Hovering your mouse cursor over individual sections will display detailed function information in the status bar and in a tooltip. If you want to Search for a specific named
function, use the Search field in the upper right, or press Ctrl+F.
Notice that some of the bars in the screenshot don't have any text. In some cases, there isn't enough room in the size of the bar to display the name.
You can hover your mouse over those bars to see the name and source location of the function in the tool tip, or double-click to zoom in on that part of the flame graph.
Some tooltips will have a source location for the function you're hovering over, but no name. Those are anonymous functions, or functions that were not declared in a way that
allows Luau compiler to track the name. To fill in more names, you may want to make these changes to your code:
`local myFunc = function() --[[ work ]] end` -> `local function myFunc() --[[ work ]] end`
Even without these changes, you can hover over a given bar with no visible name and see it's source location.

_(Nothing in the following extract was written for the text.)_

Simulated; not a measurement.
{"conductor": "Mo (bcc)", "grain_boundary": "asymmetric 33.6° boundary (-2 -13 5)/(-3 -3 2) (Σ33)", "guest": "O", "series": ["One O atom in each repeat of the asymmetric 33.6° boundary (-2 -13 5)/(-3 -3 2) (Σ33) of Mo (bcc)"], "method_of_the_energies": "Plane-wave PAW DFT in our DFT code, at 0 K, without vibrations or spin–orbit coupling. The periodic cell has 282 atoms, and two boundaries about 16 Å apart, which an inversion makes alike. r²SCAN relaxed its atoms (to 0.015 eV/Å, on a coarser mesh, and without the program's test for saddles) and its third vector. The energies are single points on a mesh of 16 k-points in the whole zone, with a Gaussian smearing of 0.15 eV extrapolated to none, and with the search for lower electronic states on. Those in PBEsol and RPBE are on r²SCAN's structures, scaled evenly to each method's own bulk volume. The plane waves fade out smoothly around 540 eV in r²SCAN, 510 eV in PBEsol and 510 eV in RPBE. The segregation energy is the cost of moving the guest to the boundary from the perfect crystal, so a negative one favours the boundary. In the perfect crystal the guest has the lowest of 3 forms that r²SCAN relaxed, in holes that a learned potential proposed or in an atom's place. That cell is fixed, and has 144 sites and 64 k-points. Any of the host's atoms that are gained or lost count at the bulk's energy. The clean boundary has the same cutoffs and k-points.", "method_of_the_resistance": "Landauer transmission at zero bias between two semi-infinite perfect crystals, from plane-wave PAW DFT in our DFT code, in r²SCAN, PBEsol and LAK (the meta-GGA of Lebeda, Aschebrock and Kümmel), all on one structure. The junction's potential comes from a slab of 407 atoms, with about 15 Å or more of each crystal, k-points that span 38 Å or more, a Gaussian smearing of 0.1 eV and no search for lower electronic states. Each crystal's potential comes from a bulk run of its own. The plane waves fade out smoothly around 540 eV in r²SCAN, 510 eV in PBEsol and 570 eV in LAK. The conductance per area, G, is averaged over the electrons' energies at 300 K, with the atoms at rest, and is summed over 42 inequivalent k-points in r²SCAN, on a fixed mesh of 10×8. With G₁ and G₂ the perfect crystals' ballistic conductances, the specific resistance is 1/G − (1/G₁ + 1/G₂)/2, a formula that takes the arriving electrons' directions to be randomised. 1 fΩ m² is 10⁻¹⁵ Ω m². The junction is one boundary of the periodic cell, cut midway to the next on each side, and not relaxed again. The program's second, refined self-consistent run was left out.", "structure_found_by": "The clean boundary is the lowest that r²SCAN relaxed after a search on learned potentials. The learned potential PET-MAD relaxed one O atom in each of 231 of the boundary's holes, which gave 90 unlike sites that lie within 4 Å of its plane and beside a disturbed atom. This series takes that potential's three lowest, and others spread evenly over its ranks. This one was number 18 from the lowest, and r²SCAN relaxed it, with no annealing. The guests repeat with the cell.", "tests": "For three lone O and C atoms at such boundaries in Ru and Cu, finer meshes at the boundary changed the segregation energy by at most 0.025 eV (2.5%). A finer sum over k-points, with 15 Å of each crystal in place of 11, changed the added resistance by at most 3% of itself. The size and the mesh of the bulk's cell weren't tested, nor were thicker grains with a guest. Without one, grains about 1.7 times as thick changed the resistance by 7% in MoSi2, by 4% in Cu and by under 2% in seven other conductors. On 15 ordered grain boundaries in 11 conductors, 25 Å of each crystal in the slab changed the resistance by at most 0.5%. We also tested leaving out the program's second, refined self-consistent run. After a Gaussian smearing of 0.1 eV, that changed the resistance by about 1% at most in 15 boundaries of elemental metals, but by 5.5% in copper's coherent twin, which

As any sampling profiler, this profiler relies on gathering enough information for the resulting output to be statistically meaningful. It may miss short functions if they
aren't called often enough. By default the profiler runs at 10 kHz, this can be customized by passing a different parameter to `--profile=`. Note that higher
frequencies result in higher profiling overhead and longer program execution, potentially skewing the results.
This profiler doesn't track leaf C functions and instead attributes the time spent there to calling Luau functions. As a result, when thinking about why a given function is
slow, consider not just the work it does immediately but also the library functions it calls.
This profiler tracks time consumed by Luau thread stacks; when a thread calls another thread via `coroutine.resume`, the time spent is not attributed to the parent thread that's
waiting for resume results. This limitation will be removed in the future.